Some secrets shouldn’t be told – I am starting to wonder of if Secret World Legends isn’t one of them. I will preface this by saying that at least two members of the No Prisoners, No Mercy Team played The Secret World – and I am one of them. I played the game and found it enjoyable and only quit because of the game hemoraging players by the time I was half way to the level cap, and sadly that included most of the people I knew who were playing the game. So I never finished the game.

Recently a friend told me they were playing Secret World Legends and sent me a link. Mind you I had my doubts because of how Age of Conan had been handled. As our long time listeners know, we even started out as a podcast dedicated to that Funcom game; we called ourselves “Age of Conuns”.

So it was with some trepidation I loaded the game on to my computer.

I tried several times to make it through the tutorial. I restarted the game three times and each time it was one thing eventually drove me to uninstall the game – the new combat system. Mind you the old combat system was nothing to write home about, but at least it worked. As I attempted to make my way through that combat system, I found myself trying to puzzle out what its developer had in mind as I tried to unsuccessfully tried to wrap my mind around the new mechanics that were so clunky they made my old AMC gremlin look like a Ferrari. Perhaps it is because the controls were so far removed from what most games use that made it so difficult. I found myself struggling to figure out how each weapon worked. By way of example, one icon on the hot bar showed the right mouse button activated. Try as I might the right mouse button never seemed to cause anything to happen.

If the new combat system was an attempt to make it seem more immersive, it certainly did that. I rapidly found myself overrun by zombies like a neophyte trying to figure out where the safety catch was located. Oddly enough, simply left clicking the mouse button, the obvious choice, didn’t seem to do anything except give me a message that told me I didn’t have a weapon…the same weapon that my character already had equipped.  I found myself struggling with the new combat system and odd choices that left me feeling alienated by the game. The old combat system may not have been exciting, but at least it worked.

There is an old adage that says, if it isn’t broken don’t fix it. I enjoyed the last verson of the game called “The Secret World” and I am still perplexed by the way Funcom tried to fix a game by throwing out the old version.
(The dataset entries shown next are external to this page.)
Computed values

Q: What does r²SCAN+D4 give for ordered CsK$_{0.5}$Rb$_{0.5}$As$_{3}$ in Fmm2 (remark: doubtful: the cell and its end members may not have kept one structure)?
A: The energy of mixing ΔE$_{mix}$ (reference states: CsRbAs$_{3}$ and CsKAs$_{3}$, both in space group Fmmm) is 1.944 meV per atom.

Calculated properties

crystal	space group	system	theory	remark	result
Al3CoRhRu	Amm2	-	PBEsol	-	mean density of states in a window of roughly ±0.4 eV centred on EF 0.343 states/eV per atom
YSc2AlN4	Cm	O substituting for N (next to 1 Al, 4 Sc and 1 Y), 1 in 16	r2SCAN	-	unit-cell edge length a 10.52 Å; length of lattice vector b 3.160 Å; cell parameter along the c axis 5.622 Å; mean dopant–neighbour distance over the 6 closest atoms 2.315 Å; change in cell volume per atom -0.662 %
ZnO	F-43m	Al substituting for Zn, 1 in 16	PET-OMat-S+D3(BJ) (machine-learned potential)	-	ΔE_sub -2.85 eV
AuSbTe2	R3m	-	PBE+D3(BJ)	doubtful: it includes the strain energy of another functional's geometry	E_f -0.04 eV per atom
AgTi2(110) slab	I4/mmm	16.1 Å slab	PBE	-	theoretical energy gap 0.00 eV
ordered Sn0.75Ge0.25O2	Pmmm	phosphorus dopant on an oxygen site (PO) (site 4 of 4), 1 in every 16 substituted	PBEsol	-	net μ_spin per cell 1.028 μB; max. atomic spin moment ms 0.319 μB
Mo2WNbS8	Pmm2	bismuth dopant on a sulfur site (BiS) (next to 1 Mo and 2 Nb), 1 in every 16 substituted	rev-vdW-DF2	-	ΔE_sub 2.33 eV
ordered Si0.5Sn0.25Ge0.25(110) slab	P4/mmm	10.9 Å slab	PBEsol	-	mean density of states in a window of roughly ±0.2 eV centred on EF 0.417 states/eV per atom
Al5Ta3	P4/mmm	neutral aluminum vacancy (VAl) (next to 8 Al and 4 Ta), Ta-rich environment, 32 atoms per supercell	optB88-vdW	doubtful: it includes the strain energy of another functional's geometry	formation energy 0.77 eV
SnGeS2	Pmc21	sheet, 2 layers	PBEsol	-	theoretical Eg (direct) 1.329 eV
TiW2	Cmmm	neutral W vacancy (site 3 of 3), 36-atom cell, W-rich	PET-OMat-S (machine-learned potential)	-	formation energy 3.06 eV
B2 CoFe	Pm-3m	(110) surface, 16.1 Å film	EAM (force field)	-	surface energy per unit area 1.75 J m⁻²
ordered In0.8Ga0.2P0.4Sb0.6	Cm	neutral interstitial hydrogen atom (H(i)), 30-atom host supercell	PBE	-	maximum host-atom displacement 0.830 Å
AlTa	P4/mmm	-	PBE	-	mean density of states in a window of roughly ±0.2 eV centred on EF 0.377 states/eV per atom; average Fermi velocity 6.101 10⁵ m/s
ScGdSi2(010) slab	Amm2	12.5 Å slab	PET-OMat-S (machine-learned potential)	-	surface energy per unit area 1.36 J m⁻²
Cu3Au(11-20) slab	R-3m	5.4 Å slab	PBEsol	doubtful: the k-mesh, or the interpolation on it, may be too coarse	electron work function 4.74 eV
Simulation summary

Compound & Symmetry & Method & Result & experiment \\
\hline
Zn2SiO4-III & Pnma & r2SCAN+rVV10, quasi-harmonic to first order & mean linear thermal expansion coefficient at 300 K from r2SCAN 2.1 ×10⁻⁶ K⁻¹; mean linear CTE (300–1000 K, r2SCAN) 3.5 ×10⁻⁶ K⁻¹; Grüneisen γ (300 K, r²SCAN) 0.23; αV BT (300 K, r²SCAN) 0.53 MPa/K & Zn2SiO4 (R-3): linear thermal expansion coefficient = 3.18 10⁻⁶/K (298 to 1273 K); Zn2SiO4 (willemite, R-3): Grüneisen parameter = 0.52 (high-temperature limit, thermal expansion) \\
Ti2Ge & P63/mmc & r2SCAN+rVV10, quasi-harmonic to first order & mean linear thermal expansion coefficient at 300 K from r2SCAN 9.5 ×10⁻⁶ K⁻¹; mean linear CTE (300–1000 K, r2SCAN) 10.2 ×10⁻⁶ K⁻¹; Grüneisen γ (300 K, r²SCAN) 1.59; αV BT (300 K, r²SCAN) 3.90 MPa/K & - \\
U2RhC2 & I4/mmm & r2SCAN, quasi-harmonic to first order & mean linear thermal expansion coefficient at 300 K from r2SCAN 6.8 ×10⁻⁶ K⁻¹; mean linear CTE (300–1000 K, r2SCAN) 7.5 ×10⁻⁶ K⁻¹; Grüneisen γ (300 K, r²SCAN) 1.34; αV BT (300 K, r²SCAN) 3.24 MPa/K & - \\
SmCuIn2 & Cmcm & r2SCAN, quasi-harmonic to first order & mean linear thermal expansion coefficient at 300 K from r2SCAN 16.49 ×10⁻⁶ K⁻¹; mean linear CTE (300–1000 K, r2SCAN) 16.9 ×10⁻⁶ K⁻¹; Grüneisen γ (300 K, r²SCAN) 1.95; αV BT (300 K, r²SCAN) 3.62 MPa/K & - \\
ThCu2Si2 & I4/mmm & r2SCAN, quasi-harmonic to first order & mean linear thermal expansion coefficient at 300 K from r2SCAN 10.9 ×10⁻⁶ K⁻¹; mean linear CTE (300–1000 K, r2SCAN) 11.6 ×10⁻⁶ K⁻¹; Grüneisen γ (300 K, r²SCAN) 1.92; αV BT (300 K, r²SCAN) 4.40 MPa/K & - \\
ZrGeSi & Cmcm & r2SCAN, quasi-harmonic to first order & mean linear thermal expansion coefficient at 300 K from r2SCAN 9.5 ×10⁻⁶ K⁻¹; mean linear CTE (300–1000 K, r2SCAN) 10.14 ×10⁻⁶ K⁻¹; Grüneisen γ (300 K, r²SCAN) 1.58; αV BT (300 K, r²SCAN) 3.40 MPa/K & - \\
HfNi5 & F-43m & r2SCAN, quasi-harmonic to first order & mean linear thermal expansion coefficient at 300 K from r2SCAN 10.32 ×10⁻⁶ K⁻¹; mean linear CTE (300–1000 K, r2SCAN) 10.9 ×10⁻⁶ K⁻¹; Grüneisen γ (300 K, r²SCAN) 1.91; αV BT (300 K, r²SCAN) 6.18 MPa/K & - \\
Ta4N5 & I4/m & r2SCAN, quasi-harmonic to first order & mean linear thermal expansion coefficient at 300 K from r2SCAN 5.6 ×10⁻⁶ K⁻¹; mean linear CTE (300–1000 K, r2SCAN) 6.7 ×10⁻⁶ K⁻¹; Grüneisen γ (300 K, r²SCAN) 1.82; αV BT (300 K, r²SCAN) 5.07 MPa/K & - \\
Sc3Al5O12 & Ia-3d & r2SCAN, quasi-harmonic to first order & mean linear thermal expansion coefficient at 300 K from r2SCAN 8.3 ×10⁻⁶ K⁻¹; mean linear CTE (300–1000 K, r2SCAN) 10.0 ×10⁻⁶ K⁻¹; Grüneisen γ (300 K, r²SCAN) 1.66; αV BT (300 K, r²SCAN) 4.71 MPa/K & - \\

If the attempt was to bring back players like Square Enix did with Final Fantasy IV I have my doubts. I played the Secret World and enjoyed it. The combat system was never a “deal breaker”. The new combat system was so perplexing with the odd decisions that were made in the controls that I found myself uinstalling the game, even after trying to make it out of the tutorial area several times with different characters.

This brings to mind another old adage…

Fool me once, shame on you, fool me twice shame on me.